Once-boycotted retailer makes first show of public support by signing brief in pending court case.
Target Corp. has for the first time come out publicly in support of gay marriage, as a growing number of high-profile businesses take positions on the divisive issue.
In revealing Tuesday that it had signed a court brief backing marriage equality in a pending court case, Target joins other blue-chip names such as Starbucks, Apple and Intel that have sided publicly with same-sex marriage advocates in court cases or ballot issues.
“It is our belief that everyone should be treated equally under the law, and that includes rights we believe individuals should have related to marriage,” Target’s human resource chief, Jodee Kozlak, said in a posting on the company’s blog.
The public statement was an unusual move in Minnesota’s corporate community. Virtually all of Minnesota’s biggest companies declined to take a position on a 2012 referendum to ban gay marriage in Minnesota, except General Mills, which opposed the ban. The referendum failed narrowly, and the state Legislature passed a bill recognizing gay marriage in 2013.
Gay rights activists in Minnesota and across the country welcomed Target’s willingness to add its name to a legal defense of gay marriage.
“Today Target joins a growing chorus of Americans and businesses that know these bans on marriage equality serve no purpose other than to harm families,” said Chad Griffin, president of the Human Rights Campaign, the nation’s largest gay rights lobbying group. “Discrimination should have no place in our society, much less our laws.”
Phil Duran, legal director of OutFront Minnesota, which worked hard to defeat the state’s referendum to ban gay marriage, called Target “a powerful voice.”
A spokeswoman for the Minnesota Family Council, which led the charge against gay marriage in the state, predicted that the move will backfire.
“This is a very risky business decision and ultimately the wrong one because it is families that shop at Target,” Autumn Leva said. “People in Minnesota are still deeply divided on this issue.”
A Star Tribune Minnesota poll last year found that 46 percent of Minnesotans supported legislators’ efforts to legalize same-sex marriage but that 44 percent were opposed. Another 10 percent were undecided.
Gay marriage has been a source of controversy for some of the state’s major corporate players since Target, Best Buy and 3M donated hundreds of thousands of dollars to an organization that supported Republican Tom Emmer in the 2010 Minnesota governor’s race. Emmer is a vocal opponent of gay marriage.

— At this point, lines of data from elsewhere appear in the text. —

Relaxed structures from a DFT study of C on As's site at the As core of the Lomer edge dislocation in GaAs (F-43m)

They can include metastable forms and reference structures, such as a clean host or a free molecule. Learned potentials proposed many of the starting structures, and made any amorphous part.

The defect in the dipole's cell (As279CGa280, charge +1), relaxed in r2SCAN:
560
Lattice="19.9079 -20.1493 -2.0116 19.9108 20.1493 1.9971 0 0 16.0337" pbc="T T T"
Ga 19.93 -18.001 -0.006
As 22.033 -16.567 -0.012
As 18.059 -16.501 -0.012
Ga 20.446 -12.251 -0.012
Ga 24.438 -12.287 -0.012
Ga 16.546 -12.148 -0.009
Ga 12.635 -11.978 0.001
As 26.515 -10.887 -0.011
As 18.533 -10.757 -0.011
As 22.459 -10.814 -0.013
As 10.618 -10.666 -0.004
As 14.641 -10.672 -0.009
Ga 8.618 -6.67 0
Ga 12.604 -6.671 -0.009
Ga 16.514 -6.562 -0.01
Ga 20.386 -6.478 -0.01
Ga 24.396 -6.465 -0.009
Ga 28.48 -6.374 -0.009
Ga 32.574 -6.367 -0.009
As 10.614 -5.364 -0.004
As 6.71 -5.223 0
As 14.514 -5.223 -0.006
As 18.371 -5.035 -0.008
As 22.332 -5.026 -0.008
As 26.37 -4.968 -0.006
As 34.661 -4.932 0.016
As 30.526 -4.847 -0.005
Ga 9.39 -1.244 -0.005
Ga 11.826 -1.245 -0.001
Ga 5.536 -0.824 -0.002
Ga 15.684 -0.824 -0.005
Ga 1.519 -0.74 0
Ga 19.706 -0.742 -0.007
Ga 23.749 -0.696 -0.008
Ga 37.291 -0.685 -0.011
Ga 27.852 -0.615 -0.007
Ga 33.17 -0.612 -0.009
As 19.515 -19.4 1.995
Ga 18.288 -15.092 1.993
Ga 22.256 -15.143 1.992
As 20.328 -13.671 1.992
As 24.348 -13.742 1.991
As 16.466 -13.519 1.995
Ga 18.541 -9.365 1.994
Ga 22.468 -9.369 1.992
Ga 26.51 -9.393 1.994
Ga 10.614 -9.325 2
Ga 14.638 -9.329 1.994
As 8.603 -8.011 2.004
As 12.629 -8.012 1.996
As 16.589 -7.929 1.995
As 20.48 -7.902 1.994
As 24.474 -7.928 1.994
As 28.516 -7.873 1.995
Ga 10.606 -4.033 2
Ga 6.825 -3.862 2.006
Ga 14.392 -3.862 1.997
Ga 18.176 -3.624 1.996
Ga 22.153 -3.594 1.997
Ga 26.248 -3.509 2
Ga 34.759 -3.444 2.027
Ga 30.55 -3.328 1.989
As 8.78 -2.519 1.997
As 12.439 -2.52 2.006
As 5.099 -2.215 2.001
As 16.122 -2.214 2
As 20.065 -2.146 1.997
As 24.081 -2.116 1.995
As 36.959 -2.102 1.994
As 28.253 -2.018 1.994
Ga 8.18 1.904 1.999
Ga 13.043 1.904 2.004
Ga 4.043 2.097 2.002
Ga 17.186 2.094 2.002
Ga 21.214 2.144 2.003
Ga 25.167 2.199 2.009
Ga 35.905 2.222 2.01
As 10.615 3.1 2.001
As 6.236 3.46 1.998
As 14.995 3.456 2.005
As 19.111 3.578 2.004
As 23.095 3.634 2.002
As 26.826 3.905 2.017
As 34.195 3.873 2.031
As 30.588 4.251 2.022
Ga 8.604 7.717 2.001
Ga 12.632 7.718 2.002
Ga 16.702 7.862 2.004
Ga 20.693 7.898 2.003
Ga 24.595 8.004 2
Ga 28.512 8.174 1.994
As 10.617 9.241 2.002
As 14.626 9.265 2.003
As 18.679 9.336 2.004
As 22.607 9.393 2.001
As 26.504 9.476 1.997
Ga 24.622 13.586 2
Ga 16.73 13.708 2.013
Ga 20.748 13.675 2.001
As 18.803 15.13 2.001
As 22.765 15.112 1.998
As 32.761 -1.909 2.059
Ga 28.863 2.646 2.062
Ga 32.201 2.513 2.331
Ga 19.929 -18.001 3.995
As 22.032 -16.567 3.995
As 18.059 -16.501 3.998
Ga 20.446 -12.251 3.996
Ga 24.438 -12.287 3.996
Ga 16.546 -12.148 3.998
Ga 12.635 -11.978 3.994
As 26.515 -10.887 3.997
As 18.533 -10.757 3.998
As 22.459 -10.814 3.996
As 10.618 -10.666 4.004
As 14.641 -10.673 3.999
Ga 8.618 -6.67 4.009
Ga 12.604 -6.671 4
Ga 16.514 -6.562 3.999
Ga 20.385 -6.479 3.998
Ga 24.395 -6.467 3.998
Ga 28.486 -6.368 3.997
Ga 32.564 -6.363 3.997
As 10.614 -5.364 4.005
As 6.71 -5.223 4.008
As 14.514 -5.223 4.002
As 18.371 -5.036 4
As 22.332 -5.027 4
As 26.37 -4.972 3.998
As 34.665 -4.95 3.996
As 30.523 -4.833 3.997
Ga 9.39 -1.242 4.003
Ga 11.827 -1.244 4.007
Ga 5.531 -0.823 4.006
Ga 15.691 -0.823 4.003
Ga 1.503 -0.736 4.007
Ga 19.726 -0.74 4.002
Ga 23.804 -0.694 4.001
Ga 37.248 -0.676 3.994
Ga 28.005 -0.577 3.999
Ga 32.895 -0.243 3.996
As 7.735 0.52 4.001
As 13.489 0.517 4.009
As 3.654 0.694 4.004
As 17.575 0.691 4.005
As 21.63 0.743 4.003
As 25.717 0.814 4.001
As 35.361 0.844 3.993
As 29.651 1.304 3.997
C 31.728 1.42 3.997
Ga 10.617 4.631 4.005
Ga 6.405 4.907 4.003
Ga 14.827 4.904 4.007
Ga 18.884 5.003 4.006
Ga 22.857 5.05 4.004
Ga 26.691 5.299 4
Ga 34.372 5.284 3.994
Ga 30.516 5.579 3.997
As 8.583 6.208 4.004
As 12.651 6.208 4.006
As 16.793 6.404 4.008
As 20.816 6.473 4.007
As 24.675 6.628 4.003
As 32.536 6.836 3.995
As 28.515 6.85 3.999
Ga 10.619 10.749 4.005
Ga 14.631 10.76 4.007
Ga 18.668 10.787 4.007
Ga 22.596 10.787 4.005
Ga 26.504 10.818 4.003
As 16.661 12.231 4.008
As 20.656 12.249 4.005
As 24.552 12.217 4.004
As 12.625 12.28 4.006
Ga 22.955 16.525 4.003
Ga 18.976 16.564 4.005
As 21.068 18.005 4.001
Ga 32.201 2.513 5.663
As 32.761 -1.91 5.932
Ga 28.863 2.646 5.934
As 19.535 -19.4 6.001
Ga 18.286 -15.095 6
Ga 22.254 -15.144 5.999
As 20.324 -13.672 6
As 24.346 -13.743 5.999
As 16.446 -13.543 5.986
Ga 18.542 -9.365 6.002
Ga 22.467 -9.369 6.001
Ga 26.51 -9.394 6.001
Ga 10.615 -9.327 6.008
Ga 14.637 -9.33 6.002
As 8.603 -8.012 6.013
As 12.628 -8.012 6.005
As 16.588 -7.93 6.004
As 20.48 -7.902 6.003
As 24.474 -7.929 6.002
As 28.516 -7.873 6
Ga 10.606 -4.034 6.009
Ga 6.825 -3.862 6.014
Ga 14.392 -3.862 6.005
Ga 18.176 -3.624 6.004
Ga 22.152 -3.595 6.003
Ga 26.248 -3.509 5.997
Ga 34.76 -3.444 5.966
Ga 30.549 -3.328 6.006
As 8.78 -2.519 6.005
As 12.439 -2.52 6.014
As 5.099 -2.215 6.01
As 16.122 -2.214 6.009
As 20.065 -2.146 6.006
As 24.081 -2.117 6.006
As 36.959 -2.103 5.994
As 28.253 -2.018 6.003
Ga 8.18 1.905 6.006
Ga 13.043 1.904 6.011
Ga 4.043 2.097 6.008
Ga 17.186 2.094 6.008
Ga 21.215 2.143 6.003
Ga 25.167 2.199 5.993
Ga 35.905 2.222 5.974
As 10.615 3.1 6.009
As 6.236 3.46 6.005
As 14.995 3.455 6.012
As 19.111 3.577 6.01
As 23.096 3.634 6.006
As 26.827 3.905 5.982
As 34.195 3.873 5.958
As 30.588 4.251 5.973
Ga 8.604 7.717 6.008
Ga 12.631 7.717 6.009
Ga 16.702 7.862 6.011
Ga 20.694 7.898 6.01
Ga 24.595 8.004 6.007
Ga 28.512 8.174 6.005
As 10.617 9.241 6.009
As 14.626 9.264 6.01
As 18.679 9.336 6.011
As 22.607 9.393 6.009
As 26.504 9.476 6.01
Ga 24.622 13.586 6.009
Ga 16.735 13.7 6.009
Ga 20.748 13.675 6.008
As 18.803 15.128 6.007
As 22.765 15.112 6.007
As 31.78 1.384 7.9
Ga 19.938 -18.003 8.006
As 22.036 -16.566 8.004
As 18.062 -16.51 8.004
Ga 20.444 -12.253 8.005
Ga 24.437 -12.287 8.003
Ga 16.537 -12.162 7.993
Ga 12.635 -11.981 8.007
As 26.514 -10.887 8.004
As 18.525 -10.766 8.001
As 22.457 -10.815 8.004
As 10.618 -10.672 8.01
As 14.64 -10.676 8.006
Ga 8.618 -6.672 8.018
Ga 12.604 -6.673 8.01
Ga 16.514 -6.563 8.007
Ga 20.384 -6.481 8.008
Ga 24.395 -6.466 8.005
Ga 28.48 -6.374 8.004
Ga 32.574 -6.367 8.004
As 10.614 -5.365 8.014
As 6.711 -5.224 8.017
As 14.514 -5.223 8.011
As 18.371 -5.036 8.008
As 22.331 -5.027 8.007
As 26.37 -4.969 8.003
As 34.662 -4.933 7.977
As 30.526 -4.847 7.999
Ga 9.39 -1.243 8.011
Ga 11.826 -1.245 8.015
Ga 5.536 -0.823 8.014
Ga 15.684 -0.823 8.012
Ga 1.518 -0.739 8.014
Ga 19.707 -0.741 8.01
Ga 23.75 -0.697 8.009
Ga 37.291 -0.685 7.999
Ga 27.851 -0.614 8.005
Ga 33.172 -0.612 7.999
As 7.738 0.52 8.009
As 13.486 0.518 8.018
As 3.662 0.694 8.012
As 17.565 0.692 8.014
As 21.602 0.746 8.011
As 25.641 0.818 8.007
As 35.403 0.829 7.987
As 29.301 1.352 7.985
Ga 10.616 4.631 8.013
Ga 6.404 4.906 8.01
Ga 14.827 4.904 8.015
Ga 18.886 5.003 8.013
Ga 22.861 5.049 8.009
Ga 26.707 5.282 7.987
Ga 34.336 5.261 7.959
Ga 30.554 5.545 7.978
As 8.582 6.208 8.012
As 12.651 6.208 8.014
As 16.795 6.403 8.015
As 20.819 6.472 8.013
As 24.689 6.618 8.003
As 28.542 6.818 7.993
As 32.539 6.842 7.998
Ga 10.619 10.749 8.013
Ga 14.631 10.76 8.012
Ga 18.668 10.786 8.014
Ga 22.595 10.787 8.013
Ga 26.503 10.819 8.014
As 16.661 12.23 8.01
As 20.656 12.249 8.012
As 24.552 12.217 8.013
As 12.625 12.28 8.011
Ga 22.955 16.524 8.011
Ga 18.976 16.564 8.009
As 21.069 18.004 8.008
As 19.539 -19.4 10.012
Ga 18.286 -15.1 10.01
Ga 22.256 -15.144 10.009
As 20.325 -13.674 10.009
As 24.347 -13.742 10.008
As 16.469 -13.52 10.011
Ga 18.534 -9.375 10.01
Ga 22.466 -9.369 10.008
Ga 26.508 -9.395 10.009
Ga 10.614 -9.334 10.017
Ga 14.638 -9.334 10.011
As 8.604 -8.016 10.021
As 12.627 -8.017 10.013
As 16.587 -7.932 10.011
As 20.474 -7.909 10.01
As 24.473 -7.928 10.009
As 28.515 -7.876 10.008
Ga 10.606 -4.034 10.017
Ga 6.827 -3.862 10.022
Ga 14.391 -3.862 10.013
Ga 18.173 -3.625 10.012
Ga 22.146 -3.597 10.012
Ga 26.238 -3.518 10.01
Ga 34.808 -3.511 10.004
Ga 30.53 -3.363 10.01
As 8.781 -2.519 10.013
As 12.439 -2.52 10.022
As 5.102 -2.215 10.018
As 16.12 -2.214 10.017
As 20.06 -2.146 10.014
As 24.071 -2.116 10.013
As 36.972 -2.109 10.004
As 28.234 -2.02 10.011
As 32.81 -2.015 10.01
Ga 8.181 1.905 10.015
Ga 13.04 1.904 10.02
Ga 4.046 2.097 10.017
Ga 17.18 2.095 10.017
Ga 21.201 2.145 10.015
Ga 25.143 2.203 10.011
Ga 35.909 2.2 9.993
Ga 28.806 2.673 9.997
Ga 32.261 2.673 9.957
As 10.615 3.101 10.018
As 6.237 3.461 10.014
As 14.991 3.457 10.021
As 19.102 3.58 10.019
As 23.079 3.638 10.017
As 26.784 3.931 10.008
As 34.276 3.936 9.998
As 30.533 4.277 10.002
Ga 8.603 7.716 10.017
Ga 12.632 7.717 10.017
Ga 16.703 7.862 10.018
Ga 20.695 7.897 10.017
Ga 24.6 7.998 10.009
Ga 28.52 8.153 10.001
As 10.617 9.24 10.017
As 14.627 9.264 10.017
As 18.681 9.335 10.017
As 22.612 9.389 10.014
As 26.514 9.463 10.011
Ga 24.623 13.584 10.019
Ga 16.731 13.708 10.005
Ga 20.749 13.674 10.016
As 18.804 15.129 10.013
As 22.766 15.111 10.015
Ga 19.938 -18.002 12.017
As 22.036 -16.566 12.013
As 18.062 -16.51 12.016
Ga 20.445 -12.252 12.013
Ga 24.437 -12.287 12.013
Ga 16.537 -12.161 12.029
Ga 12.635 -11.981 12.022
As 26.515 -10.887 12.014
As 18.525 -10.765 12.019
As 22.458 -10.814 12.012
As 10.618 -10.672 12.023
As 14.64 -10.676 12.017
Ga 8.619 -6.672 12.024
Ga 12.604 -6.673 12.015
Ga 16.513 -6.563 12.015
Ga 20.382 -6.482 12.013
Ga 24.392 -6.469 12.014
Ga 28.475 -6.38 12.014
Ga 32.577 -6.378 12.014
As 10.614 -5.365 12.021
As 6.712 -5.225 12.024
As 14.514 -5.224 12.018
As 18.37 -5.037 12.016
As 22.328 -5.029 12.015
As 26.366 -4.974 12.015
As 34.68 -4.967 12.013
As 30.524 -4.857 12.014
Ga 9.39 -1.243 12.02
Ga 11.826 -1.245 12.024
Ga 5.537 -0.824 12.023
Ga 15.682 -0.823 12.02
Ga 1.522 -0.74 12.024
Ga 19.704 -0.742 12.018
Ga 23.745 -0.698 12.017
Ga 37.301 -0.694 12.011
Ga 27.839 -0.618 12.016
Ga 33.211 -0.613 12.012
As 7.739 0.521 12.018
As 13.485 0.518 12.026
As 3.663 0.694 12.021
As 17.563 0.692 12.022
As 21.598 0.747 12.02
As 25.635 0.82 12.018
As 35.415 0.827 12.01
As 29.295 1.351 12.014
As 31.779 1.367 12.014
Ga 10.616 4.632 12.022
Ga 6.404 4.907 12.02
Ga 14.825 4.905 12.024
Ga 18.881 5.005 12.023
Ga 22.853 5.052 12.022
Ga 26.688 5.299 12.016
Ga 34.367 5.298 12.011
Ga 30.535 5.566 12.014
As 8.582 6.209 12.021
As 12.65 6.209 12.023
As 16.792 6.405 12.025
As 20.813 6.476 12.024
As 24.674 6.63 12.02
As 28.527 6.833 12.016
As 32.536 6.841 12.012
Ga 10.619 10.748 12.021
Ga 14.635 10.758 12.021
Ga 18.668 10.788 12.019
Ga 22.6 10.782 12.021
Ga 26.51 10.806 12.02
As 16.662 12.235 12.013
As 20.66 12.246 12.02
As 24.558 12.209 12.02
As 12.628 12.277 12.018
Ga 22.96 16.524 12.019
Ga 18.988 16.559 12.018
As 21.075 18.005 12.016
As 19.536 -19.4 14.021
Ga 18.286 -15.095 14.02
Ga 22.254 -15.144 14.019
As 20.324 -13.672 14.017
As 24.346 -13.742 14.016
As 16.446 -13.543 14.036
Ga 18.542 -9.365 14.019
Ga 22.468 -9.368 14.018
Ga 26.509 -9.395 14.019
Ga 10.615 -9.327 14.026
Ga 14.637 -9.33 14.02
As 8.603 -8.012 14.029
As 12.628 -8.012 14.021
As 16.588 -7.93 14.02
As 20.48 -7.902 14.019
As 24.474 -7.928 14.02
As 28.515 -7.875 14.021
Ga 10.606 -4.034 14.025
Ga 6.827 -3.863 14.03
Ga 14.391 -3.863 14.021
Ga 18.173 -3.626 14.021
Ga 22.146 -3.597 14.02
Ga 26.237 -3.518 14.02
Ga 34.808 -3.511 14.022
Ga 30.53 -3.364 14.018
As 8.781 -2.52 14.022
As 12.439 -2.52 14.031
As 5.102 -2.215 14.026
As 16.12 -2.214 14.025
As 20.06 -2.146 14.022
As 24.071 -2.117 14.021
As 36.973 -2.109 14.018
As 28.234 -2.02 14.019
As 32.809 -2.016 14.015
Ga 8.181 1.905 14.024
Ga 13.04 1.904 14.029
Ga 4.046 2.096 14.026
Ga 17.18 2.095 14.026
Ga 21.2 2.145 14.025
Ga 25.143 2.203 14.027
Ga 35.91 2.2 14.027
Ga 28.806 2.674 14.031
As 10.615 3.101 14.026
As 6.237 3.461 14.023
As 14.991 3.457 14.03
As 19.102 3.58 14.028
As 23.078 3.638 14.026
As 26.783 3.931 14.024
As 34.277 3.937 14.024
As 30.534 4.277 14.026
Ga 8.603 7.717 14.026
Ga 12.633 7.718 14.027
Ga 16.703 7.863 14.029
Ga 20.692 7.901 14.029
Ga 24.599 7.998 14.031
Ga 28.52 8.153 14.032
As 10.618 9.242 14.026
As 14.628 9.266 14.027
As 18.678 9.342 14.028
As 22.611 9.39 14.029
As 26.513 9.463 14.028
Ga 24.625 13.583 14.022
Ga 16.746 13.687 14.025
Ga 20.753 13.673 14.024
As 18.808 15.126 14.023
As 22.769 15.11 14.021
Ga 32.262 2.674 14.069
As 7.738 0.52 16.026
As 13.486 0.518 16.034
As 3.662 0.694 16.03
As 17.565 0.691 16.031
As 21.601 0.746 16.029
As 25.641 0.817 16.029
As 35.402 0.828 16.032
As 29.301 1.353 16.043
Ga 10.617 4.632 16.031
Ga 6.404 4.907 16.028
Ga 14.827 4.904 16.033
Ga 18.886 5.003 16.033
Ga 22.86 5.05 16.033
Ga 26.707 5.282 16.046
Ga 30.554 5.546 16.05
As 8.582 6.209 16.03
As 12.651 6.209 16.031
As 16.795 6.405 16.034
As 20.818 6.474 16.033
As 24.688 6.619 16.036
As 28.542 6.819 16.039
As 32.539 6.842 16.026
Ga 10.619 10.748 16.031
Ga 14.634 10.759 16.032
Ga 18.666 10.789 16.036
Ga 22.595 10.787 16.031
Ga 26.503 10.819 16.026
As 16.66 12.236 16.039
As 24.551 12.217 16.028
As 12.628 12.277 16.033
As 20.656 12.25 16.03
Ga 22.96 16.523 16.027
Ga 18.988 16.559 16.028
As 21.076 18.004 16.025
As 31.779 1.385 16.128
Ga 34.336 5.261 16.063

While all three companies said their donations were meant to favor pro-business candidates, Target suffered much more than the other two as gay rights activists singled out the company for harsh criticism and boycott threats.
Since then, Target, which has long offered benefits to same-sex partners of employees, has worked its way back into the good graces of the lesbian, gay, bisexual and transgender community. Target scored a perfect 100 in the Human Rights Campaign 2014 Corporate Equality Index.
Even so, while hundreds of companies signed on to legal briefs asking the U.S. Supreme Court to overturn a federal gay marriage ban in a case heard in 2014, Target did not. The company had not publicly backed legal protections of same-sex marriage until Tuesday.
The case Target chose for its endorsement of same-sex marriage rights is set for an Aug. 26 hearing in the Seventh U.S. Circuit Court of Appeals. The case combines legal actions involving Wisconsin and Indiana. Federal district judges overturned gay marriage bans in both states, and state officials appealed.
The brief that Target said it had signed was scheduled to be filed Tuesday afternoon, a few hours after the company announced its position. The company did not make a copy of the brief available. Kozlak did not discuss details of the filing in her blog post.
She wrote that “current laws — in places like Wisconsin and Indiana that are addressed in this brief — make it difficult to attract and retain talent. These disparate laws also create confusing and complicated benefits challenges across multiple states.”